Analysis of path traversal
The conclusion of the study is that federated deep reinforcement learning (FDRL) framework was used for the navigation of the mobile robot. The agent was able to smoothly travel from its initial location to the charging station in the greenhouse environment without any collision. Both the traditional and federated deep reinforcement learning frameworks provided the same results using a simple multilayer perceptron architecture. This occurs without the agent directly engaging with the environment. The comparative study also suggested that the proposed algorithms worked in par or better compared to other trivial algorithms. However, the FL framework provided other advantages. This framework helped in overcoming the privacy issues allowing robots to learn collaboratively while keeping their data localized, minimizing the risk of data breaches. Robots in a fleet may operate in different environments with varying characteristics. Federated learning allows each robot to specialize in its local environment while sharing knowledge and improvements with others. Theoretically it also helps in minimizing bandwidth consumption as only gradients and model parameters are shared. All these advantages without the compromise in the performance makes FDRL for mobile robot navigation a better alternative.

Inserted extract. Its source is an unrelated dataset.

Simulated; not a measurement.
{"formula": "SrHf4(AsO4)6", "space_group": "R-3", "property": "surface energy and band edges", "of": {"face": "(0 1 -1 2)", "terminations": ["SrO2, with O at 0.13 Å beneath it as cut", "O, with O at 0.89 Å and O at 1.13 Å beneath it as cut"]}, "method": {"name": "r²SCAN on a slab", "program": "dft"}, "notes": ["The cut parts a slightly buckled plane of atoms, and a face that ends in the whole plane can have very different values.", "The cut breaks 3.5 Hf–O (2.04 to 2.12 Å), 2.4 Sr–O (2.60 Å) and 1.2 As–O (1.69 Å) bonds per nm², for the two new faces together.", "The slab's two sides differ, so its energy and stress are their means, and any pair of numbers is in the order of the terminations.", "The slab is bare and stoichiometric. A learned potential (PET-OMat) chose its cut.", "The values leave out spin–orbit coupling.", "The remaining notes are on the crystal's structure and ground state.", "The gap in r²SCAN is typically 20 to 30% too narrow, by our tests."], "caution": "Some of these results are doubtful; see the notes after them.", "structure": {"cell": {"a": 8.931, "c": 23.975}, "sites": [["Sr", "3a", 0, 0, 0], ["Hf", "6c", 0, 0, 0.1466], ["Hf", "6c", 0, 0, 0.3553], ["As", "18f", 0.0058, 0.2863, 0.748], ["O", "18f", 0.0044, 0.8119, 0.1914], ["O", "18f", 0.0148, 0.182, 0.0866], ["O", "18f", 0.0746, 0.2184, 0.4012], ["O", "18f", 0.0819, 0.2162, 0.6963]], "relaxed_in": "r²SCAN", "starting_structure": "a guess, made by putting other elements into another crystal's structure, and relaxing or resizing it with learned potentials", "slab": {"atoms": 105, "thickness_A": 19.5, "surface_cell": {"a": 8.93, "b": 9.51, "gamma": 90.0}}}, "values": {"mean_surface_energy_J_per_m2": null, "ionisation_energy_eV": null, "electron_affinity_eV": null}, "ground_state": {"method": "r²SCAN", "program": "dft", "energy_above_hull_meV_per_atom": 0, "magnetic_order": "none"}, "notes_on_the_results": {"notes": ["As cut, the slab has an electric field inside, from a polar cut or from charge that passes between its sides, and it wasn't relaxed. Another termination of this face needn't have one. Such a field tilts a slab's levels, and makes its energy depend on its thickness. So its figures are unreliable, and none is given as a value."], "on_the_method": {"known_error": "None applies, since it gives no value."}}, "run_times": {"this_property": ["The learned potential PET-OMat, first guess at the structure, which DFT may not use (35 atoms): 10 s on 4 vCPUs (AMD EPYC).", "The learned potential PET-OMat, screening and relaxations of candidate slabs, 4 runs: from 98 s (at most 128 atoms, 1 face) to 18 min (at most 128 atoms, 9 faces) on 16 vCPUs (AMD EPYC), summing to 34 min.", "r²SCAN relaxation in a fixed cell, 6 runs (4 k-points, cell with vacuum): from 20 s (70 atoms, 6 steps) to 4.2 min (175 atoms, 7 steps) on 16 vCPUs, summing to 11 min.", "r²SCAN single point, 17 runs: from 10 s (35 atoms, 36 k-points) to 17 min (105 atoms, 42 k-points, cell with vacuum) on 16 vCPUs, summing to 49 min.", "r²SCAN single point with band energies, 3 runs (cell with vacuum): from 79 s (105 atoms, 9 k-points, bands at 8 k-points) to 4.3 min (105 atoms, 9 k-points, bands at 17 k-points) on 16 vCPUs, summing to 9.8 min.", "r²SCAN single point with band energies (35 atoms, 16 k-points, bands at 1 k-point): 11 s on 4 vCPUs (Intel Xeon).", "HSE06 single point with band energies (35 atoms, 16 k-points, bands at 2 k-points): 77 s on 16 vCPUs (Intel Xeon).", "HSE06 single point, 3 runs (cell with vacuum): from 2.5 min to 3.7 min (both of those: 70 atoms, 4 k-points) on 16 vCPUs (Intel Xeon), summing to 9.5 min.", "Together these used 30 vCPU-hours.", "These runs were for 5 cuts of its faces together."]}}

Mobile robots in greenhouses enhance agricultural efficiency by automating tasks like planting, harvesting, and monitoring, resulting in increased crop yield and reduced labour costs. FDRL for mobile robots in greenhouses offers the advantage of collaborative learning while preserving data privacy. It allows multiple robots to share knowledge and adapt to the evolving greenhouse environment collectively, optimizing tasks like plant care and resource management. However, this work is only limited to the agent moving to a charging station. A mobile robot moving to a random location at a particular instant of time, apart from the charging location could be one of the major future scopes of this work. The use of other RL algorithms could also be tried and tested.